When I was paste-up boy for the pulp press back in the 80s there were “clip books” full of that nondescript drivel, mom cooking a turkey, dad playing golf, kids in the pool, etc. You tore it off, ran it through the wax machine and slapped it down. It was cut ’n paste, made to order filler for people who couldn’t afford an illustrator or didn’t care what it was so long as it was inoffensive and free.
Now it’s hip, online, and not always free.
It is a curious fact that almost everybody’s handwriting is identifiably unique but almost everybody’s drawing, is generic.
Now, generic is not only a style, but THE style. The non-style of anti-style.
The reasons for this are not hard to fathom. Most people in our brave new world of instant visuals don’t know a Picasso from a thumb print. It’s all good now, and who cares if it ain’t. This idea certainly saves anybody the considerable bother of thinking critically about what is or isn’t good, or about anything really.
It should also be added that a unique style is not god-given, or perhaps only to a degree. Mainly it's the result of hard labor, sweating out your marks over a cold, indifferent drawing board. Hardly anybody wants to do that anymore in an age of lazy digital prosthetics.

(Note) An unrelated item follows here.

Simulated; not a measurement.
{"formula": "K3SbS4", "space_group": "Cmc2_1", "property": "relaxed structure and ground state", "method": {"name": "r²SCAN-L", "program": "VASP 6.6.1", "in_general": "The crystal is relaxed with density functional theory in VASP, a plane-wave PAW code, using r²SCAN-L, a meta-GGA functional that takes the density's Laplacian in place of the orbitals' kinetic energy, with spin. DFT starts from a learned potential's guess (PET-MAD or PET-OMat) where that lies near the starting structure, and from the starting structure too where the guess goes far. A few collinear magnetic orders are tried wherever a moment survives, and the relaxation keeps the starting symmetry unless such an order lowers it. All this is at 0 K, for perfectly ordered crystals, without zero-point energy, spin–orbit coupling, a Hubbard U or long-range dispersion forces. VASP gives the energies, forces and stresses, and our own optimiser moves the atoms and the cell, with the stress corrected for the finite cutoff. With moments it converges badly in VASP at these settings. In our tests on 16 small magnets a tenth of its runs failed, and only four crystals had a result after four or more hours on 16 CPUs. Four elements that it doesn't take here converged in it to energies that seem too low by over 0.1 eV per atom, and a compound could do the same.", "caveats": ["In our tests this functional took one or more elements, which it isn't run on, to energies that seem too low by over 0.1 eV per atom. A compound could do the same."]}, "structure": {"cell": {"a": 10.619, "b": 11.341, "c": 7.68}, "sites": [["K", "4a", 0, 0.1986, 0], ["K", "8b", 0.2212, 0.4655, 0.0098], ["Sb", "4a", 0, 0.2574, 0.5012], ["S", "4a", 0, 0.0724, 0.3606], ["S", "4a", 0, 0.4098, 0.2928], ["S", "8b", 0.1804, 0.2739, 0.6768]], "relaxed_in": "r²SCAN-L", "starting_structure": "a measured one from the Crystallography Open Database", "before_relaxation": {"space_group": "Cmc2_1", "cell": {"a": 10.712, "b": 11.289, "c": 7.705}, "sites": [["K", "4a", 0, 0.2007, 0], ["K", "8b", 0.2232, 0.4699, 0.0078], ["Sb", "4a", 0, 0.2547, 0.4996], ["S", "4a", 0, 0.071, 0.3553], ["S", "4a", 0, 0.4091, 0.2957], ["S", "8b", 0.1778, 0.2692, 0.6748]]}}, "values": {"volume_Å3_per_atom": 28.9, "density_g_per_cm3": 2.64, "formation_energy_eV_per_atom": -1.034, "band_gap_eV": 2.43, "least_direct_gap_eV": 2.43, "magnetic_order": "none"}, "measured": ["Measured at an unlisted temperature: a = 10.712 Å, b = 11.289 Å and c = 7.705 Å (Bensch and Dürichen, Zeitschrift für Kristallographie - New Crystal Structures 212, 95, 1997; COD 8103946). The relaxed volume is 0.7% smaller. In the measured cell, the relaxed fractional coordinates put every atom within 0.06 Å of its measured place."], "notes_on_the_results": {"notes": ["Relaxed K₃SbS₄: space group Cmc2_1, 16 atoms in the primitive cell, 28.90 Å³ per atom, 2.64 g/cm³", "Neighbours: K1 has 7 S at 3.12 to 3.67 Å. K2 has 6 S at 3.18 to 3.38 Å. Sb has 4 S (2 at 2.35 and 2 at 2.36 Å) [SbS₄ tetrahedron]. S1 has 1 Sb at 2.36 Å and 4 K (1 at 3.12, 2 at 3.20 and 1 at 3.25 Å). S2 has 1 Sb at 2.36 Å and 5 K (2 at 3.21, 2 at 3.26 and 1 at 3.29 Å). S3 has 1 Sb at 2.35 Å and 5 K at 3.18 to 3.67 Å. The shortest K–K distance is 3.83 Å and K–Sb 3.89 Å.", "Formation energy: −1.034 eV per atom, from bcc K (space group Im-3m), rhombohedral Sb (space group R-3m) and orthorhombic S₈ (space group Fddd).", "Magnetism: no moments survive from a start with parallel spins.", "Band gap (r²SCAN-L): 2.43 eV, direct, at Γ."]}, "run_times": {"this_calculation": ["VASP, r²SCAN-L single point (16 atoms, 16 k-points, spin-polarised, light settings): 8.2 min on 4 vCPUs (Intel Xeon).", "VASP, r²SCAN-L single point (16 atoms, 48 k-points): 3.8 min on 16 vCPUs (AMD EPYC).", "The learned potential PET-OMat, finite-difference Hessian to precondition DFT's relaxation (16 atoms): 9 s on 4 vCPUs (Intel Xeon).", "VASP, r²SCAN-L relaxation (16 atoms, 16 k-points, 4 steps): 7.6 min on 16 vCPUs (AMD EPYC).", "VASP, r²SCAN-L single point with band energies (16 atoms, 3×3×3 k-mesh, bands at 53 k-points): 7.0 min on 16 vCPUs (AMD EPYC).", "Together these used 5.4 vCPU-hours."]}}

While the dictatorship of mass media is certainly culpable in this, I think the demise of cogent, written art criticism might also be a factor. Generic is the go-to style of an indifferent, anti-critical generation. Also, nobody looks at anything for more than half a nanosecond anymore. Art might as well be on flip cards. Nothing looks good, bad or any particular way when it goes by like bullet.
Character-free art is a predictable fit for a modern culture that is, itself, losing all character. Art, and everything else is either decoration or entertainment. Nobody wants to be bored with content. It’s a trivial, throwaway art for a trivial, throwaway society, and an aesthetic dead end.